### What the exercise asks
From the passage on synthetic control for product launches below, list every type of untreated unit named in the parentheses after "untreated units".

---------- Document passage

Synthetic Control for Product Launches

The problem

You're launching a new seller support program in Germany. You want to know if it works. You can't randomise — it's a national policy. You don't have a clean control group. After launch, German seller revenue goes up 18%. Did the program cause that?

Maybe. Or maybe revenue was already trending up. Or maybe a competitor exited the market at the same time. Without a counterfactual — "what would German revenue have looked like without the program?" — you can't say.

The intuition

Synthetic control constructs that counterfactual. The idea: find a weighted combination of untreated units (other countries, regions, or cohorts) that closely matches the treated unit's pre-treatment outcome trajectory. That weighted combination becomes your "synthetic Germany" — the counterfactual of what Germany would have looked like if the program hadn't launched.

After treatment, you compare Germany's actual trajectory to its synthetic version. The gap is your estimated causal effect.

--------------------
---------- Records

Computed values

Compound; Symmetry; Case; Theory; Remark; Result; expt.
(10-14)-oriented K2VTe3O12 surface; #166; -; DFT-r2SCAN; -; surface energy per unit area 0.71 J m⁻²; -
CdInSbTe; R3m; -; HSE06+D3; -; magnetic moment per atom 0.00 Bohr magnetons per atom; -
Sc2Te3; #12; -; r2SCAN+rVV10; -; magnetic moment per atom 0.00 Bohr magnetons per atom; -
(0 0 1)-oriented Rb3PtO4 surface; #139; -; DFT-r2SCAN; -; VBM depth below vacuum 2.71 eV; -
pseudowollastonite-type SrSiO3; -; -; DFT-HSE06; -; calculated minimum direct band gap 6.53 eV; -
Cd4BeS5; I-4; -; DFT-HSE06; -; formation enthalpy -0.83 eV per atom; -
Ti4Al2CO; P-3m1; -; DFT-r2SCAN; -; mean atomic volume 13.4 Å³ per atom; -
Cd2AsI; I-42d; -; DFT-r2SCAN; -; "theoretical density 5.20 g cm⁻³; formation energy ΔEcp relative to the most competing phases 0 meV per atom; crystal binding energy relative to isolated atoms 1.96 eV per atom"; -
ordered SnSe0.25S0.75; #2; -; r2SCAN+rVV10; -; magnetic moment per atom 0.00 Bohr magnetons per atom; -
normal spinel MnGa2O4; -; temperature: 300; r2SCAN+U; without scattering by spins; "lattice thermal conductivity along the most conductive direction at 300 K (BTE, r2SCAN+U) 16.14 W m⁻¹ K⁻¹; average κL at 300 K without isotope scattering (r2SCAN+U, phonon BTE) 16.22 W m⁻¹ K⁻¹; r2SCAN+U phonon thermal conductivity in the a direction at 300 K from Boltzmann transport theory 16.14 W m⁻¹ K⁻¹; b-axis lattice thermal conductivity κl at T = 300 K from Boltzmann transport theory at the r²SCAN+U level 16.14 W m⁻¹ K⁻¹; lattice thermal conductivity along the c axis at 300 K (BTE, r2SCAN+U) 16.14 W m⁻¹ K⁻¹"; -
CaTi(BO3)2; #148; -; DFT-HSE06; -; lattice thermal conductivity (LTC) along the highest-LTC direction, HSE06-BTE, 300 K 9.92 W m⁻¹ K⁻¹; -
Ba2Y2O5; Pbam; -; a fit to the RPA's screening (on r2SCAN's bands); -; screening wave vector 1.35 Å⁻¹; -
CsScTe2; #166; -; DFT-HSE06; -; calculated bandgap energy 1.61 eV; -
(0 1 1)-oriented Cd2P2O7 surface; #2; -; DFT-r2SCAN; -; surface energy per unit area 0.44 J m⁻²; -
GeS; #63; -; r2SCAN+D4; -; "κph,a (300 K, r2SCAN BTE) 14.70 W m⁻¹ K⁻¹; lattice thermal conductivity along the b axis at 300 K (BTE, r2SCAN) 1.09 W m⁻¹ K⁻¹; lattice thermal conductivity κL in the c direction at 300 K from the phonon BTE with the r2SCAN functional 9.81 W m⁻¹ K⁻¹; Γ_4ph/Γ_total of heat-carrying phonons at 300 K (r2SCAN, BTE) 35.0 %; phonon mean free path at which the normalized cumulative κL reaches 0.5 (BTE with r2SCAN, T = 300 K) 30.1 nm; isotopically pure average lattice thermal conductivity at 300 K (r2SCAN, BTE) 8.89 W m⁻¹ K⁻¹"; GeS (Pnma): thermal conductivity 2 W/(m K) (single crystal, 298 K, approximate)
geikielite (MgTiO3); -; -; r2SCAN+rVV10; -; mean atomic volume 10.2 Å³ per atom; volume 10.26 Å³/atom (diffraction)
V3N2; Pmn21; (012) surface; DFT-PBEsol; -; surface energy per unit area 2.91 J m⁻²; -
ThB2C; #166; -; DFT-r2SCAN; -; formation enthalpy -0.59 eV per atom; -
hexagonal Mn5Si3; P63/mcm; -; DFT-r2SCAN; -; "largest local moment 3.25 μB; Js 1.62 T; magnitude of the spin polarisation P at the Fermi energy 8 %; energy of the lowest non-ferromagnetic order relative to the ferromagnetic state 88 meV per magnetic atom"; ordered moment 2.3 μB (for Mn, the largest of the sites' moments)
(10-12)-oriented Ti4GeN3 surface; #194; -; DFT-r2SCAN; -; work function Φ 3.31 eV; -
(3 3 1)-oriented L21 Co2FeSi surface; -; -; DFT-r2SCAN; -; work function Φ 4.37 eV; -
Ta5WSe2; #99; ISPIN = 1; r2SCAN+rVV10; -; formation enthalpy -0.39 eV per atom; -
(1 1 1)-oriented VPd6Al surface; #225; -; DFT-r2SCAN; -; surface energy per unit area 1.59 J m⁻²; -
calcite LuBO3; #167; -; G₀W₀@r2SCAN, with spin-orbit coupling where it matters, at 300 K; -; hole DOS effective mass (G0W0) 5.09 m₀; -
LaGeBi; Cmcm; (111) surface; r2SCAN+rVV10; -; surface energy per unit area 0.86 J m⁻²; -
LaRhGa2; Cmmm; -; r2SCAN, with independent particles; -; "imaginary part of the film's refractive index at 193 nm 2.05; film n at 193 nm 1.56; thickness for OD 3 at 193 nm 53 nm"; -
BeSiAsP; Cc; -; DFT-r2SCAN; -; lattice thermal conductivity along the most conductive direction at 300 K (BTE, r2SCAN) 80.24 W m⁻¹ K⁻¹; -
chalcopyrite CdSnSb2; -; -; r2SCAN+rVV10; -; bulk modulus 45 GPa; -
CaCu2V2O8; #14; -; r2SCAN+U; -; bulk modulus 75 GPa; -
SrCaSi; #189; -; DFT-r2SCAN; -; magnetic moment per atom 0.00 Bohr magnetons per atom; -
CaTb2S4; #227; -; DFT-HSE06; 4f levels left out; calculated bandgap energy 3.42 eV; -
TmNi3Ga2; #191; -; DFT-r2SCAN; -; mean atomic volume 14.4 Å³ per atom; -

--------------------

### Task solution
- Other countries
- Regions
- Cohorts